Closed fertinaz closed 5 years ago
If the image is too big, the instance will get overwhelmed (and Google) automatically kills it. The signal can't be sent back to Singularity Hub despite the kill, so it only looks like it's running. You should assess the final size of your image, and then account for the following:
It looks like you are downloading and compiling a LOT and it's hitting the limits of disk space at some point. There are several things you can try!
I'd do a debug run (locally) where you can print out the sizes of final directories (for each application) and then the final image. That should be a good start.
Hello
Thanks for the tips. I will try a cleaner version. Is there a way to follow the log files on the Google side?
// Fatih
I can't give anyone direct access to the instance, but If you give me a heads up when it's running, I can shell into the instance and monitor.
I guess I found out the root-cause.
Probably parallel compilation swaps if
cat /proc/cpuinfo | grep "processor" | wc -l
returns number of threads rather than the physical cores.
I didn't check the size of temp files generated on-the-fly but final image is around 750 MB. So, I don't think this is a disk issue.
Now I switched to singularity-3 and applying a serial compilation, hopefully this will make a difference. I will let you know once my local test finishes.
Thank you.
So, I've just triggered a new build after my latest commit. Not much has changed anyway.
Can you let me know if it hangs?
okay the one you triggered was already dead - I've triggered a new one and I'm going to ssh in, so please hold tight on pushing / changing the collection.

### COMPLETE THE FOLLOWING
1 – Decide whether each of these statements agrees with the thread about the hanging image build, answering yes or no and quoting the deciding words exactly: (a) The final image is around 750 MB. (b) Direct access to the instance can be given to anyone. (c) The debug run is to be done locally.
2 – According to the thread about the hanging image build, which version of Singularity did the writer switch to before applying a serial compilation?

### RECORDED INFORMATION
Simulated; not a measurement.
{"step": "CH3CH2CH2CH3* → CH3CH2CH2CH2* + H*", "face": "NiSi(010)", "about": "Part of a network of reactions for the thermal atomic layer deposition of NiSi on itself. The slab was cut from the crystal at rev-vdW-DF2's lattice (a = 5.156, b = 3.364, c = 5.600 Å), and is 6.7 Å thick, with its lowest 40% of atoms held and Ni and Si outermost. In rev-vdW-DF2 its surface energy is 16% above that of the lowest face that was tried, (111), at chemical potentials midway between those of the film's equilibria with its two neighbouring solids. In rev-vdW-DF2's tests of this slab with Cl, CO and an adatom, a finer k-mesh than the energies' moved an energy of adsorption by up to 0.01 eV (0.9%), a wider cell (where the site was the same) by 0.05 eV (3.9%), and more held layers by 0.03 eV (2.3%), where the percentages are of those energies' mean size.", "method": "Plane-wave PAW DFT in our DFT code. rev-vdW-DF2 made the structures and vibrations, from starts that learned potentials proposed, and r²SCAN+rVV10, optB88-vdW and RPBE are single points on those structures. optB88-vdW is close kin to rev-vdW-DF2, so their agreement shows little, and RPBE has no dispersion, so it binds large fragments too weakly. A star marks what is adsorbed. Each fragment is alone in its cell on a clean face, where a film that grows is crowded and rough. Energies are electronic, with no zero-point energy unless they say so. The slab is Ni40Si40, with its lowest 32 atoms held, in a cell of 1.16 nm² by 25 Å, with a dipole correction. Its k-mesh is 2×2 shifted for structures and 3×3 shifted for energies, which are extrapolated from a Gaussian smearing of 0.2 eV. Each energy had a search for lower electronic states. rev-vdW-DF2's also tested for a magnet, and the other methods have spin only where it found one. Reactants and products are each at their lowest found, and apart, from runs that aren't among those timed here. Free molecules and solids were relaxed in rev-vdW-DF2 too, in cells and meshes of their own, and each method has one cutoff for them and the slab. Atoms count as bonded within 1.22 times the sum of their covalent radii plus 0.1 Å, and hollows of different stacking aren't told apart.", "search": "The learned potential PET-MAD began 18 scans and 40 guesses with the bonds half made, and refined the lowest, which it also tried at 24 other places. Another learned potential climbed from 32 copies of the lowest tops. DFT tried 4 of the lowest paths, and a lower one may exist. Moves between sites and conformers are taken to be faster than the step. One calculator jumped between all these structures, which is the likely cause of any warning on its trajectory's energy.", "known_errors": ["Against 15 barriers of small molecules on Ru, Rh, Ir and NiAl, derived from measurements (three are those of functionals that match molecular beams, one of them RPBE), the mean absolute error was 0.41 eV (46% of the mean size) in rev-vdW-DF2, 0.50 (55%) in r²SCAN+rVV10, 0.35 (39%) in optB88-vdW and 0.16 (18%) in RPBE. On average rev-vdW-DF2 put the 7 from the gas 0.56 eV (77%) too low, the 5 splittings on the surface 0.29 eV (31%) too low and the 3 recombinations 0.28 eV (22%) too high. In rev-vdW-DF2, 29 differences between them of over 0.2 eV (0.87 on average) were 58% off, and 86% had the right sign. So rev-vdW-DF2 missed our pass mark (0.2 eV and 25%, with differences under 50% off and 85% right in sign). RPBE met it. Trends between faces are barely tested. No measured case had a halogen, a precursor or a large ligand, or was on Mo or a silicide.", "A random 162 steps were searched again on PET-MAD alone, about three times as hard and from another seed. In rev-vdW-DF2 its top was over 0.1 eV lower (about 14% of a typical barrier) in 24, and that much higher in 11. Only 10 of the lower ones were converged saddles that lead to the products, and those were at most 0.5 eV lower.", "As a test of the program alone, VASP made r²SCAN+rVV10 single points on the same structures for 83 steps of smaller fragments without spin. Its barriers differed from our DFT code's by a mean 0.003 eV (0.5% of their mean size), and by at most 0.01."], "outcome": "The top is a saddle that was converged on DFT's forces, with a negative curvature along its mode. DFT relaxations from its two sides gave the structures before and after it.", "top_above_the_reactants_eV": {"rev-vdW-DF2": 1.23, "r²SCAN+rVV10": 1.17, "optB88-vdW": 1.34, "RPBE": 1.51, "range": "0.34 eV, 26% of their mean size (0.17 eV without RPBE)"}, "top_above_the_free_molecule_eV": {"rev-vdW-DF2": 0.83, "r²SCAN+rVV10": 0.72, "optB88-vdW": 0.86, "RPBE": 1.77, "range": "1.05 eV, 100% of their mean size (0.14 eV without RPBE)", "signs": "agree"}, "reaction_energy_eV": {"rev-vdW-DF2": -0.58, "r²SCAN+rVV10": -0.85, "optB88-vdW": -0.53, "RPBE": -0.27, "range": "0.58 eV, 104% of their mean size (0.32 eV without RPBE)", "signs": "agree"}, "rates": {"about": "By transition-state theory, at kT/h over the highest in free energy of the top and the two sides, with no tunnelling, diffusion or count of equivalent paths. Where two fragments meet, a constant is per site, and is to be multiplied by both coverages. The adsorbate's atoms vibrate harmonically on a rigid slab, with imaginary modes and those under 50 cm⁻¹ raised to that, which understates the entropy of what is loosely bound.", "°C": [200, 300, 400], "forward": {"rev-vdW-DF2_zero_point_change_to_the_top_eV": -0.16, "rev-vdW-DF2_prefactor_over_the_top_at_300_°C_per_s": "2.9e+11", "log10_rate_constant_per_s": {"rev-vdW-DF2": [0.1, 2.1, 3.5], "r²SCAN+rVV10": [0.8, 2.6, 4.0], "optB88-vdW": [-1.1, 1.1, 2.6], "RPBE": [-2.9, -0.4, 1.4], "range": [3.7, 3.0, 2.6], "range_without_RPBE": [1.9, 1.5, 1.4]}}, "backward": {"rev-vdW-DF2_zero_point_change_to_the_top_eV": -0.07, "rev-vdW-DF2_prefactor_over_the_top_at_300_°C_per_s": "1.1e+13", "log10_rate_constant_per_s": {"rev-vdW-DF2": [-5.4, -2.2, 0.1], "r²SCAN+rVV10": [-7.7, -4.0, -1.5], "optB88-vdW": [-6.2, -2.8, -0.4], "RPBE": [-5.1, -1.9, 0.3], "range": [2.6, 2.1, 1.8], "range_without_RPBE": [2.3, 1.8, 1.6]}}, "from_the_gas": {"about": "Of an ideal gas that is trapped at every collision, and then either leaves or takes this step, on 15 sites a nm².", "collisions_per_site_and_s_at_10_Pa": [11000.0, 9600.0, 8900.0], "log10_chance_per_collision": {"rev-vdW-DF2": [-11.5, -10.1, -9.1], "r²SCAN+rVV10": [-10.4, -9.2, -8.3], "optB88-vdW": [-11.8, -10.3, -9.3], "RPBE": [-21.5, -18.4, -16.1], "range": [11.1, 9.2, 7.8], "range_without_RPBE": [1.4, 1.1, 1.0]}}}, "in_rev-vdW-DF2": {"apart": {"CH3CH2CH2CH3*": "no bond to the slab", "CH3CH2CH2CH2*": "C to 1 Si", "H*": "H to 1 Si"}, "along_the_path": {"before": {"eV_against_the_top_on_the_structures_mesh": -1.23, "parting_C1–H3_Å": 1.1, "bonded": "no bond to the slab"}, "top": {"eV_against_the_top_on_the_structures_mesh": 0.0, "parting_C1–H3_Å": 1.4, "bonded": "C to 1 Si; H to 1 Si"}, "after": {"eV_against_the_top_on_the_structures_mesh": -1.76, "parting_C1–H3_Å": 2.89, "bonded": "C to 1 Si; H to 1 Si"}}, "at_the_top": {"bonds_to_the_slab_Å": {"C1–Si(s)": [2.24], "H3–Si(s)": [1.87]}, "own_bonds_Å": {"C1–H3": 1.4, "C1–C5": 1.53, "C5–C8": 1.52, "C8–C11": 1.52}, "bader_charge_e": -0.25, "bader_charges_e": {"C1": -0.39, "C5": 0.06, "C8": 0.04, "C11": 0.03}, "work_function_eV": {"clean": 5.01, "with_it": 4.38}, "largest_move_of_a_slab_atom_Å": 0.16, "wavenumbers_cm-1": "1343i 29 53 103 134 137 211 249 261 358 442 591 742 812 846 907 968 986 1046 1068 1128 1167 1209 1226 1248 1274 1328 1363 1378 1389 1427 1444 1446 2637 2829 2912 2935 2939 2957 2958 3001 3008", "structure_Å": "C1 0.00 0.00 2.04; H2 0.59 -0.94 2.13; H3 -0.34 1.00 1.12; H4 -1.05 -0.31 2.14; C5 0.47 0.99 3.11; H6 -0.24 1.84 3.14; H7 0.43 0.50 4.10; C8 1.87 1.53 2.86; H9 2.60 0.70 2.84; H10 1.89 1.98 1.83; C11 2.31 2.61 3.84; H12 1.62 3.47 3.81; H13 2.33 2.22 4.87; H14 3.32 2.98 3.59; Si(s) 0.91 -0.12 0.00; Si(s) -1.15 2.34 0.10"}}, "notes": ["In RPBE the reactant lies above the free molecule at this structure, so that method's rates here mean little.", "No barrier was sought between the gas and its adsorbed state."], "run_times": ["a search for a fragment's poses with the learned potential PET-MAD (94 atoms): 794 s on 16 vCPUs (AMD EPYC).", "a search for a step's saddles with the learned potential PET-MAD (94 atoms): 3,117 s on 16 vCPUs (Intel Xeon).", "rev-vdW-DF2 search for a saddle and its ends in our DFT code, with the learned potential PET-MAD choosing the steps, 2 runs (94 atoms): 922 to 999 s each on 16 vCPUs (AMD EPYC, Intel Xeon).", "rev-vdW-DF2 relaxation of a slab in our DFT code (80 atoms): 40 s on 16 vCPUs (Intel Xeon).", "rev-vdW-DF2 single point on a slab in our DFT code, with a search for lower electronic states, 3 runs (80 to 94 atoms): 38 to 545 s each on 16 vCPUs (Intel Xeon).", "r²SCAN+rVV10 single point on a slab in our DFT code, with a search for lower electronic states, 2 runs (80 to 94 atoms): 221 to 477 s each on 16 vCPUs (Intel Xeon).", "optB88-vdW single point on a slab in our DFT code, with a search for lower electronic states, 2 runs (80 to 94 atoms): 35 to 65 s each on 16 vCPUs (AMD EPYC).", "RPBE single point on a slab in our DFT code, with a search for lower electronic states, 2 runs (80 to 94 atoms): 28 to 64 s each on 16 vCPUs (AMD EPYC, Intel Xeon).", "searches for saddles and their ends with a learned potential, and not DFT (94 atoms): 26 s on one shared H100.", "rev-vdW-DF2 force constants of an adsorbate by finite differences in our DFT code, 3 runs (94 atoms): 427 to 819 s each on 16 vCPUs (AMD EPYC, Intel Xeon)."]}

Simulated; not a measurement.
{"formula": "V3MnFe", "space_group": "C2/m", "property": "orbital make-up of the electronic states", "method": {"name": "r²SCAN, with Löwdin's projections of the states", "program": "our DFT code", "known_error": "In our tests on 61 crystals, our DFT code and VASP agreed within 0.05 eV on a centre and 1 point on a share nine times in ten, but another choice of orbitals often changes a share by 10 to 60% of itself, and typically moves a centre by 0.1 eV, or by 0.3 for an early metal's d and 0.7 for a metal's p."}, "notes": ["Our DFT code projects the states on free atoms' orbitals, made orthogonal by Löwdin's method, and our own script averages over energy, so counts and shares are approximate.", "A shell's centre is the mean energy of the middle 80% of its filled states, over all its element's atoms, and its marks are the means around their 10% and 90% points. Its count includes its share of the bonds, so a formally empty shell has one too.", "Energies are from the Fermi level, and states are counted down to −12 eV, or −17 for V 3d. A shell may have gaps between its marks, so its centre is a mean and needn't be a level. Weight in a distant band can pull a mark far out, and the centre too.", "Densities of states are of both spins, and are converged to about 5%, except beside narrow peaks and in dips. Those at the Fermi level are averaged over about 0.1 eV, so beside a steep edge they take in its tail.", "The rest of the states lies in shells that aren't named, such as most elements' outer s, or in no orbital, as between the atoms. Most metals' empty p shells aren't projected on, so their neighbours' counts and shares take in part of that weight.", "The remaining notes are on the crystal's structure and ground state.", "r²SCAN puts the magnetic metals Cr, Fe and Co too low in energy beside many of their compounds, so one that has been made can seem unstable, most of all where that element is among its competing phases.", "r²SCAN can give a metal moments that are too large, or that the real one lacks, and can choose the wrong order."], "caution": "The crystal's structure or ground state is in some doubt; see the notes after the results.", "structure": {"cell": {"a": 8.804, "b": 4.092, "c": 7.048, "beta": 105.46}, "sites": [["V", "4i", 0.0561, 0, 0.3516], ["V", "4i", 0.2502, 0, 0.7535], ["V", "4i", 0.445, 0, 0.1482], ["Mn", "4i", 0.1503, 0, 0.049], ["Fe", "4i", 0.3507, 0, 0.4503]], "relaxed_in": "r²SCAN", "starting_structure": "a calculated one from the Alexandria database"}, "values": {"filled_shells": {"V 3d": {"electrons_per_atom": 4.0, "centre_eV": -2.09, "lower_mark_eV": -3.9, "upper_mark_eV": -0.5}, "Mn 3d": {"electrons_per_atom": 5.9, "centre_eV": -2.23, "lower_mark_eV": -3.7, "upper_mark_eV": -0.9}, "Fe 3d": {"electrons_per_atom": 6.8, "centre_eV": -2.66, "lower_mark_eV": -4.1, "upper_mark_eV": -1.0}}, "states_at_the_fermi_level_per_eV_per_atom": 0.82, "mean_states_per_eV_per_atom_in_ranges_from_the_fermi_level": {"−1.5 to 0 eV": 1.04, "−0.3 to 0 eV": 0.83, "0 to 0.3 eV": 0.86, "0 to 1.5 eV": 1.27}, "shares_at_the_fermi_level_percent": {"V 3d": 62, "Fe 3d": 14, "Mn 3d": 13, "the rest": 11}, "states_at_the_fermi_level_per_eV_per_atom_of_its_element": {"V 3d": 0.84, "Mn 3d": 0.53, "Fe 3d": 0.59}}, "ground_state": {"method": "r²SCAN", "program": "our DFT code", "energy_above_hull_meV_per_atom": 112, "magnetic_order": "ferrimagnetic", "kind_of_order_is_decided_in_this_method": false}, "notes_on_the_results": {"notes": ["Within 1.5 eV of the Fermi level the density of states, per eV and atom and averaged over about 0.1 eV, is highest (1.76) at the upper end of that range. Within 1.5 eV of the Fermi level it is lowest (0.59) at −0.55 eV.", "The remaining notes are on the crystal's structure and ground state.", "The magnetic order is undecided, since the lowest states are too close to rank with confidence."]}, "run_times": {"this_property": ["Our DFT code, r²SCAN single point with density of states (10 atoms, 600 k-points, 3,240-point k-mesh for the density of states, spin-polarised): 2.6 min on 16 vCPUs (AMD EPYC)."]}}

### TASK RESPONSES
1 –
(a) Yes: "final image is around 750 MB"
(b) No: "I can't give anyone direct access to the instance"
(c) Yes: "I'd do a debug run (locally)"

2 – singularity-3